* [ACTIVITY]: Could you write out the opening lines of the data, word for word, stopping after the line that contains "This crystal was modelled"?

____ DATA TO EXAMINE

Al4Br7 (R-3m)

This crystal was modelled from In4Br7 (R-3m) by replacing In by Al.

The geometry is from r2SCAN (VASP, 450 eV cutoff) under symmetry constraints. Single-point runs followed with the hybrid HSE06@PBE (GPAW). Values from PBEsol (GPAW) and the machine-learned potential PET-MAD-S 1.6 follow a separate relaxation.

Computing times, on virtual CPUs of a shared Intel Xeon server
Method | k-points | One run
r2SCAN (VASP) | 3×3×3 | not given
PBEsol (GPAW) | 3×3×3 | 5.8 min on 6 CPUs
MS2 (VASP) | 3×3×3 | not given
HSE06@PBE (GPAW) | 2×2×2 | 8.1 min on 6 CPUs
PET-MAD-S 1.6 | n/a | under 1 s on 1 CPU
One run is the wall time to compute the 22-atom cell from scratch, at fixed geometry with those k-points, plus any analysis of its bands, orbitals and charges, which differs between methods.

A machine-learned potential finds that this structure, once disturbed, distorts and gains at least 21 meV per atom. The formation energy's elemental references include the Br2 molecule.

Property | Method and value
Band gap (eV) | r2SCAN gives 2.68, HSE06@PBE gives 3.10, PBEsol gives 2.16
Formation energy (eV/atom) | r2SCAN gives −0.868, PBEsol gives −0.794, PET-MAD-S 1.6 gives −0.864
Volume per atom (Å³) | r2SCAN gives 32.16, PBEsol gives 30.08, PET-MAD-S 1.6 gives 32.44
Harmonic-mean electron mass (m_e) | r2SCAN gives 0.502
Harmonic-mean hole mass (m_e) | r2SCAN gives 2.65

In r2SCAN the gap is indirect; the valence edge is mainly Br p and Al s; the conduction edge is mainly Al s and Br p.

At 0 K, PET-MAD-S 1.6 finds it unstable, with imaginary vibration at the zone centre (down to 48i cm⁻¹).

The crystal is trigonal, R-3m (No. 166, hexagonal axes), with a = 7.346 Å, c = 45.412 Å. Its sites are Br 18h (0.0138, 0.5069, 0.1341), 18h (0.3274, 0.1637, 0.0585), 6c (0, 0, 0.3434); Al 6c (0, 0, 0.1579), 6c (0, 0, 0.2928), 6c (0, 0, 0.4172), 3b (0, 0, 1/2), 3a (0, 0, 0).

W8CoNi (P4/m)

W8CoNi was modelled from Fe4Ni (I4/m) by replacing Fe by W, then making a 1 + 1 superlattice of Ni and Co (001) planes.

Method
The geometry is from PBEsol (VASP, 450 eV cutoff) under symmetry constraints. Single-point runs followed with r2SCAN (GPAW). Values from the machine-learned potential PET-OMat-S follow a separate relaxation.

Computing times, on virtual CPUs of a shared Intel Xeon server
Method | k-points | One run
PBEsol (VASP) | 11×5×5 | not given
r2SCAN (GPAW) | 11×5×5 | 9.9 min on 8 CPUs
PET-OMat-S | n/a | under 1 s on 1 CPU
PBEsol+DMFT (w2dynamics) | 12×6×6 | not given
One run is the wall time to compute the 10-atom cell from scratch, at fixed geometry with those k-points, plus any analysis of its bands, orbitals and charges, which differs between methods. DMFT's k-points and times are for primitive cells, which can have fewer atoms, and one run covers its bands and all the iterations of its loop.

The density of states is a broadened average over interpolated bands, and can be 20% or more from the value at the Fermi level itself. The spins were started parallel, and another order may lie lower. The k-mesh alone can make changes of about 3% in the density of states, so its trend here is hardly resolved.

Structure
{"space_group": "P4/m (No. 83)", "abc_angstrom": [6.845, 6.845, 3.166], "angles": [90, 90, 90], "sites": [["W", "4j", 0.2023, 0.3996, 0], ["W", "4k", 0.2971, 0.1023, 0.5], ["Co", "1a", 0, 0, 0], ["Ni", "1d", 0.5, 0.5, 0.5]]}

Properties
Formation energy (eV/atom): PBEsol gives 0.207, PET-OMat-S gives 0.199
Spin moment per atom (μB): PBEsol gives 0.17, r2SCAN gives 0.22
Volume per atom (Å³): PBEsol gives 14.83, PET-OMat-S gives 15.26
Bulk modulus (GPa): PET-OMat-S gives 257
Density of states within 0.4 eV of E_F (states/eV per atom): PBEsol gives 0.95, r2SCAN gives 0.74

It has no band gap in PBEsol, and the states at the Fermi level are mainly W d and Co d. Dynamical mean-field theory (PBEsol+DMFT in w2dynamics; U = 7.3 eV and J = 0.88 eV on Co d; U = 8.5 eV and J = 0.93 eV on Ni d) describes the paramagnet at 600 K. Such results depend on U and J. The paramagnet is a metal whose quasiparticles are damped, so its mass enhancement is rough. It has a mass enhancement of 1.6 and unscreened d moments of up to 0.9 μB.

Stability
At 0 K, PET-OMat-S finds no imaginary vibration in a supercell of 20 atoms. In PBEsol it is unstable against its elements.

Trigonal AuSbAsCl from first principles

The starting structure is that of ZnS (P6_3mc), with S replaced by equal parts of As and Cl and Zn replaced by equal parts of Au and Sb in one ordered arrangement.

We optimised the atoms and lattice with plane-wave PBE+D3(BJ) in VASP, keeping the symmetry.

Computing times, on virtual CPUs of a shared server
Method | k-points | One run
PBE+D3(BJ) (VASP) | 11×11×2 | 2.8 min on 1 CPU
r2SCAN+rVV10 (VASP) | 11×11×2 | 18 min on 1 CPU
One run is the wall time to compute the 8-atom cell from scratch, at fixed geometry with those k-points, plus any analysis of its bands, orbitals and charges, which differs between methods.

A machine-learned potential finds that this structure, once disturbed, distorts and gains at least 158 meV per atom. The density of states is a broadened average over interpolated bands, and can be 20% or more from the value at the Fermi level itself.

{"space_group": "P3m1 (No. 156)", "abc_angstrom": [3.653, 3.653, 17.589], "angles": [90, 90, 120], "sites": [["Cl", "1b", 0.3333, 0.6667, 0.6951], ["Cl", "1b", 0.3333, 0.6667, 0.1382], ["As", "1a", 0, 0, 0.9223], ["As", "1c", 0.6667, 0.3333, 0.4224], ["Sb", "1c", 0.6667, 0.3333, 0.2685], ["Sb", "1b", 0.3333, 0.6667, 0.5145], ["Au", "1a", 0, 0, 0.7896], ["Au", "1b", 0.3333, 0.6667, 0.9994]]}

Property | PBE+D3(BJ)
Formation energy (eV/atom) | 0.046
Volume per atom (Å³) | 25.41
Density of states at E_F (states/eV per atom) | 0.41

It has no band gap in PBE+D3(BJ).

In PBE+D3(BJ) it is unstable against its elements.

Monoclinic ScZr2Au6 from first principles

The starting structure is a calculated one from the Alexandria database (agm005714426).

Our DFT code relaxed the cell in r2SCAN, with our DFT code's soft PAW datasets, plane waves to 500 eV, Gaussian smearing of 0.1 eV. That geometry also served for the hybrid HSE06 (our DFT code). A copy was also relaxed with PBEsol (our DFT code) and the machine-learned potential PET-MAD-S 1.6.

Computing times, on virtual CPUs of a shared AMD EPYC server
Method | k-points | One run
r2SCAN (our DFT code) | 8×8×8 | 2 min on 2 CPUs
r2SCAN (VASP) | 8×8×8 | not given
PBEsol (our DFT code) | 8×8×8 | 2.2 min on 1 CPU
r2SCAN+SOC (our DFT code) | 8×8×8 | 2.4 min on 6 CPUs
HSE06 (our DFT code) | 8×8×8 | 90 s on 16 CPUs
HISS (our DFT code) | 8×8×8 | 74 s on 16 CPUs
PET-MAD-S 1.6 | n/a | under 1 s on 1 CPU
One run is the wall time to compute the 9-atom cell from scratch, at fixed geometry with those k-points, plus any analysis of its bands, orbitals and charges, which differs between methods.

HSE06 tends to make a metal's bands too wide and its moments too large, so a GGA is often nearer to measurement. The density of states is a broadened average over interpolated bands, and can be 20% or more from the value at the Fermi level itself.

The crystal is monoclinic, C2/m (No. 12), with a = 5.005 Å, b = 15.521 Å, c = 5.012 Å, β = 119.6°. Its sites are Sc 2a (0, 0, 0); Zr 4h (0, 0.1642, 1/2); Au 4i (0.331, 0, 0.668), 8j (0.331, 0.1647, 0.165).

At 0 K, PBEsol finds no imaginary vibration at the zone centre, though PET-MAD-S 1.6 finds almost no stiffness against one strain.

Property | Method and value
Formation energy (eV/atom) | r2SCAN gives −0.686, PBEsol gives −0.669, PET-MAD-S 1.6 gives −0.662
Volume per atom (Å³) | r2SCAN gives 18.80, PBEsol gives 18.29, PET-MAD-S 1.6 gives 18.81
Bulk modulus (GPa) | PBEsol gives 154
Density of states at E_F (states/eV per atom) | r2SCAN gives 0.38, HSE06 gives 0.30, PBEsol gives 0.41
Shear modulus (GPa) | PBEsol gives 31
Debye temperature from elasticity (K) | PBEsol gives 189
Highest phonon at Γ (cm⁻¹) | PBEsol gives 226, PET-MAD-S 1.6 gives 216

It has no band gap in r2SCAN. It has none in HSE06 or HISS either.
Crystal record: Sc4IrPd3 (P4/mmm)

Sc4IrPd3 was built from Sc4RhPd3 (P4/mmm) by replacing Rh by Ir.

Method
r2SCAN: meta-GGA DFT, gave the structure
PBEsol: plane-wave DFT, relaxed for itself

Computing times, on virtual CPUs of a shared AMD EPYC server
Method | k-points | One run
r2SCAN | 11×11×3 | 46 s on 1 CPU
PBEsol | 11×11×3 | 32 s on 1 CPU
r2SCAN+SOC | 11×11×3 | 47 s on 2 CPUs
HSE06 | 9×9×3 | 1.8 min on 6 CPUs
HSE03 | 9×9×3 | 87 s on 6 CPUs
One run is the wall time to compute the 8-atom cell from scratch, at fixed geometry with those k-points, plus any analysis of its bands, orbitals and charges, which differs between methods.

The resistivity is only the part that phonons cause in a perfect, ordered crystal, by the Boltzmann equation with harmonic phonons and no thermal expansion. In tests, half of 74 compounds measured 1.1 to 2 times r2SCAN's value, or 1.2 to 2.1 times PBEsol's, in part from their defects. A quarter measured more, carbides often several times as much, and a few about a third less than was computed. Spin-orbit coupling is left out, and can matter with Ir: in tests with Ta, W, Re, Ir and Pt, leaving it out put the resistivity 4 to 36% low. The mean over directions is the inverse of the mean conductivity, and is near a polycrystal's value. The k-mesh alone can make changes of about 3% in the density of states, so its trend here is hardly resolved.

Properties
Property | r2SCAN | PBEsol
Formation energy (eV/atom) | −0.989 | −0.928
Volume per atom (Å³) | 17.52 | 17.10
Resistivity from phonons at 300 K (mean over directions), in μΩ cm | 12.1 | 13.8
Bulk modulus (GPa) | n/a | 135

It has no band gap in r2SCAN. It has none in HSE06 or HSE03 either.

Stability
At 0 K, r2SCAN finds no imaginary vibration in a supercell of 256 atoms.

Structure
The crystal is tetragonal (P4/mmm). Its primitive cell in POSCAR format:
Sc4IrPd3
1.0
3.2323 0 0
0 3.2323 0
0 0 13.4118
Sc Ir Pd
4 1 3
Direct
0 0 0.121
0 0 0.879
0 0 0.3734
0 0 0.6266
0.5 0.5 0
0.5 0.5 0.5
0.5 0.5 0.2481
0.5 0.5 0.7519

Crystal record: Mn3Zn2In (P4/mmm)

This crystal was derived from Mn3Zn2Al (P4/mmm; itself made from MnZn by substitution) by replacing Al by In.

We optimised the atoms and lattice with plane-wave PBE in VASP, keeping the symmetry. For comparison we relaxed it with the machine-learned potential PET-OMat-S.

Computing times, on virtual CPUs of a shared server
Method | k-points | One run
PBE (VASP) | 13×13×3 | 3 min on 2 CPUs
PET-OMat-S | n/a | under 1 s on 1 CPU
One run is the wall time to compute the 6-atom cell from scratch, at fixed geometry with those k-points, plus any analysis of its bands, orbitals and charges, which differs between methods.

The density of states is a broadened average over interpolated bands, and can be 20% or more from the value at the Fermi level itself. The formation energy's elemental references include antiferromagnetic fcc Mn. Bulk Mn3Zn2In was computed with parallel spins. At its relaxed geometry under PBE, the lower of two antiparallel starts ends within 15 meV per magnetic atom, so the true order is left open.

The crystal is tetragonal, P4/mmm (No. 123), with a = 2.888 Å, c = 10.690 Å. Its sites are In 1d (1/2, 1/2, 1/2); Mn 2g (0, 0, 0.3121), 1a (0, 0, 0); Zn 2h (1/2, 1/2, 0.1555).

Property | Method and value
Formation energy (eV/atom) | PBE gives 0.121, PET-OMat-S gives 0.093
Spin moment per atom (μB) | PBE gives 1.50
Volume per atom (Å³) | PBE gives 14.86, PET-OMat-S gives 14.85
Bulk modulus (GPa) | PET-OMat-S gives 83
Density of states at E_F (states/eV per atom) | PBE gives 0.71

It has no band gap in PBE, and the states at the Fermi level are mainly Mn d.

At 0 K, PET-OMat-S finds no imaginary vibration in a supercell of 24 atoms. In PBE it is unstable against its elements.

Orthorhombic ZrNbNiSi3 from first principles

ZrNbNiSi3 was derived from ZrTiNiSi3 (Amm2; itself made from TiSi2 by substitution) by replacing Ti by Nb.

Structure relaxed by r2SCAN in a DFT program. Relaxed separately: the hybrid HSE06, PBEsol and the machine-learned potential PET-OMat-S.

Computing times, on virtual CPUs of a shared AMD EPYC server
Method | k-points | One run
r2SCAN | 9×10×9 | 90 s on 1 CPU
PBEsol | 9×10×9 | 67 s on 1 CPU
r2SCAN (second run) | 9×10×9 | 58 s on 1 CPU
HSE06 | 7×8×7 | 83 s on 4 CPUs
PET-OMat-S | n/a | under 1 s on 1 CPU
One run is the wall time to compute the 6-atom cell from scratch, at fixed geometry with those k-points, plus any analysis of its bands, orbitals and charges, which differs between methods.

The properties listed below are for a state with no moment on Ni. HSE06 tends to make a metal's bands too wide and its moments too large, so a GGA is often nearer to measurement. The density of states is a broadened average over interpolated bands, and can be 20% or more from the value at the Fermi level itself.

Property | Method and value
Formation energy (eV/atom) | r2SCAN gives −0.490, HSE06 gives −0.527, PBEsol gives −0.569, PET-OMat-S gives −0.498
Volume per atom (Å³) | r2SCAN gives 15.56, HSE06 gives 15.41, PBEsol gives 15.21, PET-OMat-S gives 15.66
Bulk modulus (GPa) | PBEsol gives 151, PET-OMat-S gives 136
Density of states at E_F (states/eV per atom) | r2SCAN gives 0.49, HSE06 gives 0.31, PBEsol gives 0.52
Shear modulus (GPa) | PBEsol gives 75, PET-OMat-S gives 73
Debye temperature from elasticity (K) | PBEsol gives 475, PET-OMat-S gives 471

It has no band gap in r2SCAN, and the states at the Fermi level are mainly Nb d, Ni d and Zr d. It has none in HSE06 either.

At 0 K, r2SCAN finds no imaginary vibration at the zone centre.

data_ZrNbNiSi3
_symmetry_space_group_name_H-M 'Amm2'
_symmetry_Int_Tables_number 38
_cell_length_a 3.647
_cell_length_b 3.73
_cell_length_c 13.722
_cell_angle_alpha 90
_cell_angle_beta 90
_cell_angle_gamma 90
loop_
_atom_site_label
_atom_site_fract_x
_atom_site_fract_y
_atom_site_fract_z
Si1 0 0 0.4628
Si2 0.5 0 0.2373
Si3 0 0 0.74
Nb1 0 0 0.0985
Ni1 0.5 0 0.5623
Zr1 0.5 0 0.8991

________

* [PROBLEM SOLUTION]:
Al4Br7 (R-3m)

This crystal was modelled from In4Br7 (R-3m) by replacing In by Al.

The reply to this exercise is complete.